Her extreme and constant negativity is taking a toll on our lives as it makes us feel bad and we no longer want to be around her. It starts with her complaining — but then, after about a minute, it transforms into ridicule, personal verbal attack, and verbal hostility.
Whenever I point out to her that she has transitioned from a specific complaint to dishing out a personal verbal attack, it only gets worse.
We don’t know how to get her to stop, so the kids usually leave the house to go visit their friends and I usually go outside and do yard work or take the dog for a walk. As we leave she usually ridicules us some more for not just sitting there and “taking it,” while she spews her verbal venom at us.
When she gets this way, it feels to me not just like a loveless marriage, but like a downright hateful one. How can I get her to stop this behavior? -- Stuck
DEAR STUCK: Unfortunately, you cannot necessarily “get” your wife to stop verbally abusing the family. You can — and should — try to respond to her in a way that might inspire some very necessary change on her part.
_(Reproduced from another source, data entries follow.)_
First-principles data

[r²SCAN+D3(BJ)-ATM] LaSeO3F (P21/m), (001) surface, 6.7 Å film: electron affinity = 1.4 eV
[DFT-r2SCAN] Nb6Mo5Ge (C2/m), Ta substituting for Mo (site 3 of 3), 1 in 10: lattice constant a = 7.914 Å, lattice constant b = 13.67 Å, lattice constant c = 4.541 Å, mean distance from the doped site to its 14 nearest neighbours = 2.993 Å, change in volume per atom = 0.554 %
[DFT-r2SCAN] Sc2Ru3In (Cmmm), neutral Sc monovacancy (V_Sc), cell size N_atoms = 24: density of states within about 0.4 eV of the Fermi level = 0.748 states/eV per atom
[rVV10] HMnCl3 (P-1), 2D form, 2 ML (remark: not the ground state): largest spin moment on one atom = 4.458 μB
[DSH] CrAl (Fd-3m), Mn at the Cr position (Mn_Cr), on 1 of 16 sublattice sites: calculated gap between filled and empty levels = 0.000 eV
[HSE12] HgZn5S4Se2 (P3m1), As at the S position (As_S) (site 1 of 4), on 1 of 16 sublattice sites: calculated gap between filled and empty levels = 0.000 eV
[optB88-vdW] tetragonal Pt3Al (P4/mbm), Sb at the Al position (Sb_Al), on 1 of 8 sublattice sites: density of states within about 0.4 eV of the Fermi level = 0.494 states/eV per atom
[DFT-r2SCAN] Ag3AsS4 (silver tetrathioarsenate) (I-42m): volume = 23 Å³ per atom; vs measured: Ag3AsS4 (Pmn21): volume 22.33 Å³/atom (diffraction)
[HSE12s] Fe2PtPdNi2 (P4/mmm) (remark: doubtful: the run may have ended in a false, metastable or unconverged electronic or spin state): density of states within about 0.2 eV of the Fermi level = 0.323 states/eV per atom, spin polarisation near the Fermi level = -34.97 %, largest spin moment on one atom = 3.474 μB
[DFT-HSE06] Ni5Ga2Sb (I4/mmm), (100) surface, 9.3 Å film: work function = 4.7 eV
[r²SCAN+SOC] Hf4VC5(110) (I4/mmm), 9.1 Å thick (remark: doubtful: it includes the strain energy of another functional's geometry): surface energy = 1.6 J/m²
[DFT-r2SCAN] K2TlVSe4 (I-42m): calculated smallest direct gap = 1.484 eV
[DFT-PBEsol] RuNi3Cu2(11-20) (P3m1), 6.3 Å thick: mean distance to the nearest neighbour = 2.395 Å, distance between the film's outermost nuclei = 4.996 Å, shortest distance between two atoms = 2.321 Å
[DFT-PBEsol] TaNbAu (P4/nmm): density of states within about 0.4 eV of the Fermi level = 0.713 states/eV per atom, energy of mixing from Nb2Au and Ta2Au in the P4/nmm structure = -2.188 meV/atom
[DFT-PBEsol] Nb5As4 (I4/m), Ti substituting for Nb (12-fold site), 1 in 15: density of states within about 0.4 eV of the Fermi level = 0.453 states/eV per atom
[PBEsol+DMFT] Fe12Si3Ge (Pm-3m): largest lasting moment of a d shell in the paramagnet = 2.328 μB, largest instantaneous moment of a d shell = 2.595 μB
[SOGGA] Y4SiGeS2 (I-4m2), Bi at the Ge position (Bi_Ge), on 1 of 4 sublattice sites (remark: doubtful: it includes the strain energy of another functional's geometry): substitution energy = 0.4 eV
[HISS] AuCu3Sn4 (P-3m1), neutral Cu-on-Au antisite (Cu_Au), cell size N_atoms = 48: density of states within about 0.4 eV of the Fermi level = 0.274 states/eV per atom
[DFT-PBEsol] Al4Zr2C5 (R-3m), Pb at the Zr position (Pb_Zr), on 1 of 6 sublattice sites: density of states within about 0.4 eV of the Fermi level = 0.184 states/eV per atom
[DFT-PBEsol] SbTeSe (P-1) (remark: doubtful: the k-mesh, or the interpolation on it, may be too coarse): shear modulus (Hill average) = 11.62 GPa, Young's modulus (Hill average) = 29.84 GPa
[DFT-r2SCAN] V2RhGa (I4/mmm), (100) surface, 10.3 Å film: surface energy = 2.4 J/m²
[PET-OMAD-S (machine-learned potential)] Sc6Sn2Si (P-62m) (remark: without LO-TO splitting): highest zone-center phonon = 342 cm⁻¹
[rVV10] α-diarsenic tritelluride, S at the As position (S_As) (3-fold site), on 1 of 12 sublattice sites: substitution energy = 0.6 eV
[HSE12s] MoRu5 (Amm2): density of states within about 0.4 eV of the Fermi level = 0.676 states/eV per atom
[r²SCAN+SOC] Sc6Sn2O (Fm-3m), neutral Sn monovacancy (V_Sn), cell size N_atoms = 36: density of states within about 0.4 eV of the Fermi level = 1.112 states/eV per atom
[HSE06+D3] AuHS (Aem2), 2D form, 2 ML: cleavage energy = 0.3 J/m²
[DFT-r2SCAN] beta-trilithium tantalate, Ru at the Ta position (Ru_Ta), on 1 of 4 sublattice sites: net spin moment of the cell = 3 μB
[vdW-DF-cx] LaMnSbO6(11-20) (P312), 5.1 Å thick (remark: doubtful: it includes the strain energy of another functional's geometry): surface energy = 1.3 J/m²
[DFT-PBEsol] V3PtN(110) (C2/m), 10.6 Å thick: density of states within about 0.2 eV of the Fermi level = 0.909 states/eV per atom
[DFT-PBEsol] Ta2RuFe3 (P6_3/mmc), neutral Fe monovacancy (V_Fe), supercell size: 36 atoms, reference: pure elements (remark: doubtful): formation energy = 2.2 eV
[HSE12s] SrPt2ZnGe, film, in (100) orientation,, around 9 Å in thickness, indices relative to the ordered structure's axes, outermost Pt exchanged for Ir: work function = 3.8 eV
[r²SCAN-L] MgPtCuIn (F-43m): density of states within about 0.2 eV of the Fermi level = 0.291 states/eV per atom, mean Fermi velocity = 11.41 10⁵ m/s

During a calm moment, you should tell her that she is obviously very unhappy, but her way of expressing her dissatisfaction is not only unhelpful, but it is upsetting and alienating to you and your sons. Tell her, “When you go on the attack, the kids and I respond by basically trying to avoid you, but I don’t want to do that. I want you to treat me with respect even if you’re angry. As it is, our relationship is in trouble and our kids don’t want to be home. We need to find another way to behave.”
Couples counseling could have a major impact on your whole family by coaching you both to communicate differently. She might be forced to confront her behavior if you (or she) recorded a typical encounter and played it back. If things don’t improve please think about the long-term impact on you and the children; it might be best for her to leave the household.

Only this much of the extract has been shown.